[rds-devel] [PATCH future/20090207 2/3] RDS/IB+IW: Yet Another Stall (YAS :)
Steve Wise
swise at opengridcomputing.com
Tue Feb 10 14:18:15 PST 2009
I did send it.
Its patch 2 of 3 in my original series sent just before I replied to this..
Andy Grover wrote:
> Thanks. Can you resend without the ">" starting each line?
>
> -- Andy
>
> Steve Wise wrote:
>
>> This is the patch submitted earlier, but with the IB transport fix added.
>>
>>
>> Steve Wise wrote:
>>
>>> Found another flow control stall. I can reproduce it by running tkmivrpc
>>> on 3 nodes, 4 separate jobs of 4 senders and 4 receivers in each job
>>> (32 processes on each node).
>>>
>>> Intermittently, it will hit this stall between two of the three nodes:
>>>
>>> One node, the sender, looks like this:
>>> - pending RDS messages to send
>>> - transport send ring empty (due to no send credits)
>>> - 0 send credits
>>> - sq empty and no pending completions
>>> - no pending rq completions
>>>
>>> The other node, the receiver, looks like this:
>>> - No RDS messages to send
>>> - In the middle of a fragmented receive
>>> - No "IB_ACK_REQUESTED" flag set
>>> - lots of posted credits to advertise
>>> - sq empty and no pending completions
>>> - no pending rq completions
>>>
>>> So the connection is stalled until the receiver decides to send
>>> something.

* * * * * * * * *

**REQUIRED ACTION:** The email thread about the RDS flow control stall describes the state of the receiver node in a series of dashed lines. List every one of them.

* * * * * * * * *

First-principles data

Ta2Nb2CN (space group P3m1), +2% biaxial strain in the (0001) plane, other dimensions held by PET-MAD-S 1.6 (machine-learned potential) => lowest ω_opt(Γ) (< 0 if imaginary) 44.61 cm⁻¹
MgCdZn3Se5 (space group Imm2) by DFT-PBEsol (remark: without LO-TO splitting) => highest phonon wavenumber at q = 0 (without LO–TO splitting) 325 cm⁻¹
NbZn₃Pt₄ (space group I4/mmm) by DFT-PBEsol => near-Fermi-level density of states (DOS, window half-width ≈ 0.4 eV) 0.639 states/eV per atom, polycrystalline shear modulus in the Voigt-Reuss-Hill approximation 63.03 GPa, VRH Young's modulus 172.1 GPa, highest zone-center phonon frequency of the computed cell 226.3 cm⁻¹, ΔE_mix vs. P4/mmm NbPt and P4/mmm ZnPt 153.9 meV per atom, polycrystalline Poisson's ratio ν (Hill average) 0.365
WMo2Al (space group Ama2) by PET-MAD-S 1.6 (machine-learned potential) => bulk modulus B 200 GPa
AlInTe₂ (space group I222) by LAK (remark: doubtful: it includes the strain energy of another functional's geometry) => formation energy -0.19 eV per atom
NbVFe (space group Imma), +2.4% (010) biaxial strain by BLYP => calculated E_g 0.00 eV
Mg₂C₃ (magnesium sesquicarbide) (space group Pnnm), -1.2% (001) biaxial strain by DFT-PBEsol => static dielectric constant ε_0 10.4
Hg₂Zn₄S₃Se₃ (space group P3m1), +2% axial strain in the [0001] direction by vdW-DF3-opt2 => E(ε) − E(0) 2.293 meV per atom, uniaxial tensile stress (negative in compression) 1.754 GPa
Cd₃ZnS₂Se₂ (space group P3m1) by DFT-HSE06 => calculated minimum vertical band gap 1.778 eV
CrIr₃ (space group Pm-3m), -1.5% (110) biaxial strain by DFT-PBEsol => near-Fermi-level density of states (DOS, window half-width ≈ 0.2 eV) 0.699 states/eV per atom, average Fermi velocity 5.692 10⁵ m/s, spin polarization near the Fermi level 39.15 %, largest single-site spin moment (m_max) 1.559 Bohr magnetons, E(ε) − E(0) 15.67 meV per atom, average of the two in-plane principal stresses (tension taken as positive) -12.71 GPa
KGaO2 (space group Pna21), on the lattice of KAlO2 by DFT-r2SCAN => lowest ω_opt(Γ) (< 0 if imaginary) 49.53 cm⁻¹
Nb3V3Ir2 (space group R32) by DFT-HSE06 => formation energy -0.55 eV per atom
CeSnO₄ (space group P4/mmm), -4.5% (001) biaxial strain by DFT-PBEsol => cell volume per atom 11.4 A^3/atom
Zn2Pb2Bi3As (space group C2) by PET-OMAD-S (machine-learned potential) => formation energy 0.14 eV per atom
NiAs-type titanium monosulfide, -2.4% axial strain in the [1-100] direction by DFT-r2SCAN => strain averaged over the two transverse directions 0.705 %
FrCsPb₂F₆ (space group Fm-3m), -2.4% biaxial strain parallel to (111), zero out-of-plane strain by DFT-PBEsol => lowest ω_opt(Γ) (< 0 if imaginary) -77.14 cm⁻¹
LiInTe₂ (lithium indium telluride) (space group P-3m1), +0.75% axial strain in the [11-20] direction by DFT-HSE06 => strain averaged over the two transverse directions -0.229 %
chalcopyrite CdGeAs2 (space group I-42d), +3% uniaxial strain along [110], other dimensions held by DFT-r2SCAN (remark: without LO-TO splitting) => highest phonon wavenumber at q = 0 (without LO–TO splitting) 254 cm⁻¹ [measured: unstrained CdGeAs2 (I-42d): highest zone-centre phonon 273.7 cm⁻¹ (room-temperature micro-Raman)]
ZrAlB4 (space group Pmma), 2 + 2 superlattice by DFT-PBEsol => bulk modulus B 224 GPa
SrNb₂O₆ (strontium metaniobate) (space group C2/m) by DFT-r2SCAN => formation energy -3.16 eV per atom
RbKAu₂SeS (space group Amm2), -1% (001) biaxial strain by DFT-r2SCAN => E(ε) − E(0) 0.578 meV per atom, average of the two in-plane principal stresses (tension taken as positive) -0.324 GPa
LaScS₂ (space group P4/mmm) by DFT-HSE06 => formation energy -2.01 eV per atom
BaHN (space group Cmcm) by DFT-r2SCAN => cell length a 5.613 Å, lattice parameter b 6.575 Å, c-axis length 5.922 Å, density 4.629 g/cm³, mean NN distance 1.538 Å, average distance from Ba to its 10 nearest neighbors 2.916 Å
V₅Cu (space group Cmmm) by DFT-HSE06 => near-Fermi-level density of states (DOS, window half-width ≈ 0.2 eV) 0.668 states/eV per atom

Computed values

[r2SCAN+rVV10] Bi3Se2S2 [C2/m]: formation energy from the elements = -0.29 eV per atom
[r2SCAN] Y4Pd12Cu [Im-3m]: ε_2^inter(3 eV) = 19, ε_2^inter(5 eV) = 8.0
[r2SCAN] NaCu2(SeO4)2(OH)2 [C2/m]: Se-site V_zz = 6.09 ×10²¹ V/m², EFG asymmetry parameter η at the Se site = 0.58
[r2SCAN+U] Na2TlNpBr6 [R3]: Bader partial charge averaged over Na sites = 0.88 e, Bader partial charge averaged over Tl sites = 0.72 e, Bader partial charge averaged over Np sites = 2.00 e, Bader partial charge averaged over Br sites = -0.75 e
[r2SCAN] CaY4Se5 [R-3m]: N_3d(E_F) of Ca in states/(eV·Ca atom) = 0.19, N_4d(E_F) of Y in states/(eV·Y atom) = 0.73, N_4p(E_F) of Se in states/(eV·Se atom) = 0.058
[r2SCAN+U] potassium tetrafluoroferrate(III) [Pnma]: Bader partial charge averaged over K sites = 0.91 e, Bader partial charge averaged over Fe sites = 2.15 e, Bader partial charge averaged over F sites = -0.76 e
[r2SCAN] Sc3Os2Al [P4/mmm]: average imaginary part of the interband relative permittivity (800–2500 nm) = 22
[r2SCAN+rVV10] C7H6ClNO2 [P-1]: magnitude of the Cl quadrupole coupling constant = 67.4 MHz, max. NQR freq. (Cl) = 33.9 MHz
[r2SCAN] TiGa2Al [I4/mmm]: atomic volume = 15.3 Å3/atom
[r2SCAN] BaLaCuS3 [Pnma]: centroid of the occupied Cu 3d PDOS (E_VBM = 0) = -1.77 eV, S 3p orbital occupancy per atom = 5.0, centroid of the occupied S 3p PDOS (E_VBM = 0) = -2.78 eV
[r2SCAN+rVV10] SrGa2Te4 [I422]: formation energy from the elements = -0.86 eV per atom
[r2SCAN] HfZr2NiAg2Al3 [Amm2]: DOS(E_F) (with SOC) = 0.43 per eV per atom
[r2SCAN] LaCeH4 [P4/mmm]: net magnetic moment μ = 0.00 Bohr magnetons per atom
[r2SCAN+rVV10] SnGe2Te2Se [Cmc21]: atomic volume = 33.6 Å3/atom
[r2SCAN+rVV10] RbCuPS4 [I4/mcm]: B_0 = 18 GPa
[r2SCAN] Mn2AsP [P-6m2]: P 3p orbital occupancy per atom = 4.0, P 3p-band center vs. E_F (occupied states) = -3.96 eV
[r2SCAN] LaAl3Si2 [P6/mmm]: bare intraband plasma frequency ħω_p = 6.11 eV, lowest principal unscreened plasma frequency = 5.15 eV, ħω of the lowest plasmon = 14.37 eV, −ε_1/ε_2 at 633 nm = 0.25, solar-weighted absorptance of an optically thick sample = 31 %, VLT (10 nm film) = 15 %
[HSE06] C9H11NOS [P-1]: computed band gap = 4.29 eV
[r2SCAN] Mg2AuIn8 [P4/mmm]: bare intraband plasma frequency ħω_p = 7.56 eV, lowest principal unscreened plasma frequency = 7.16 eV, ħω of the lowest plasmon = 11.06 eV, −ε_1/ε_2 at 633 nm = 2.0, solar-weighted absorptance of an optically thick sample = 13 %, VLT (10 nm film) = 14 %
[r2SCAN] LaNi2GaSb [P4/nmm]: bare intraband plasma frequency ħω_p = 3.86 eV, lowest principal unscreened plasma frequency = 2.98 eV, ħω of the lowest plasmon = 14.01 eV, −ε_1/ε_2 at 633 nm = 0.04, solar-weighted absorptance of an optically thick sample = 46 %, VLT (10 nm film) = 37 %
[r2SCAN] ZrPtZn5 [P4/mmm]: C11 = 207 GPa, C12 = 23.6 GPa, C13 = 104 GPa, C33 = 153 GPa, C44 = 78.9 GPa, C66 = 26.6 GPa
[r2SCAN] Cu2Ag3Au3 [Immm]: worst-axis resistivity scaling figure of merit ρ_0 × λ = 10.6 ×10⁻¹⁶ Ω m²
[r2SCAN+rVV10] Ca3YSe4 [Cmmm]: VLT (10 nm film) = 93 %, energy width ΔE of the hyperbolic window = 0.00 eV, average imaginary part of the interband relative permittivity (800–2500 nm) = 0.67
[r2SCAN] SrZrRh2 [P4/mmm]: real part of the relative permittivity at 633 nm = -1.3, ε_2 at 633 nm = 13
[r2SCAN shifted to the HSE06 gap] K2ZnCr2O8·2H2O [C2/c]: principal refractive index at 589 nm (axis inclined 44° to c) = 1.89, refractive index along the b axis at 589 nm = 1.97, 589 nm refractive index along an indicatrix axis inclined at 17° to a = 1.98
[r2SCAN] CuNbN2 [R-3m]: r2SCAN E_g w/o SOC = 0.46 eV [observed: optical gap = 1.3 eV (optical absorption onset)]
[HSE06] C20H22Ag2F12O4S4 [P-1]: computed band gap = 3.73 eV
[r2SCAN] A15 V3Pt [Pm-3n]: atomic volume = 13.8 Å3/atom [observed: volume = 13.89 Å³/atom (diffraction)]
[r2SCAN] Hf2GaBi3 [P-4m2]: Fermi-level density of states = 0.41 per eV per atom
[r2SCAN+rVV10 shifted to the HSE06 gap] BaYAuTeSe2 [Cmcm]: long-wavelength index of refraction = 2.77, optical dielectric constant = 7.66, index of refraction at 589 nm = 3.12, Δn (long-wavelength limit) = 0.088, birefringence at 589 nm = 0.171, absorption threshold for vertical transitions at α = 1 μm⁻¹ = 1.79 eV
[r2SCAN] V6Mo3Ru [P21/m]: closest V–Mo contact distance = 2.57 Å, V–V nearest-neighbor distance = 2.58 Å, closest V–Ru contact distance = 2.59 Å
[r2SCAN + SOC] LuTa3O9 [P21/m]: r2SCAN E_g w/ SOC = 3.88 eV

* * * * * * * * *

**SOLUTION FOR THIS PROBLEM:**
- No RDS messages to send
- In the middle of a fragmented receive
- No "IB_ACK_REQUESTED" flag set
- lots of posted credits to advertise
- sq empty and no pending completions
- no pending rq completions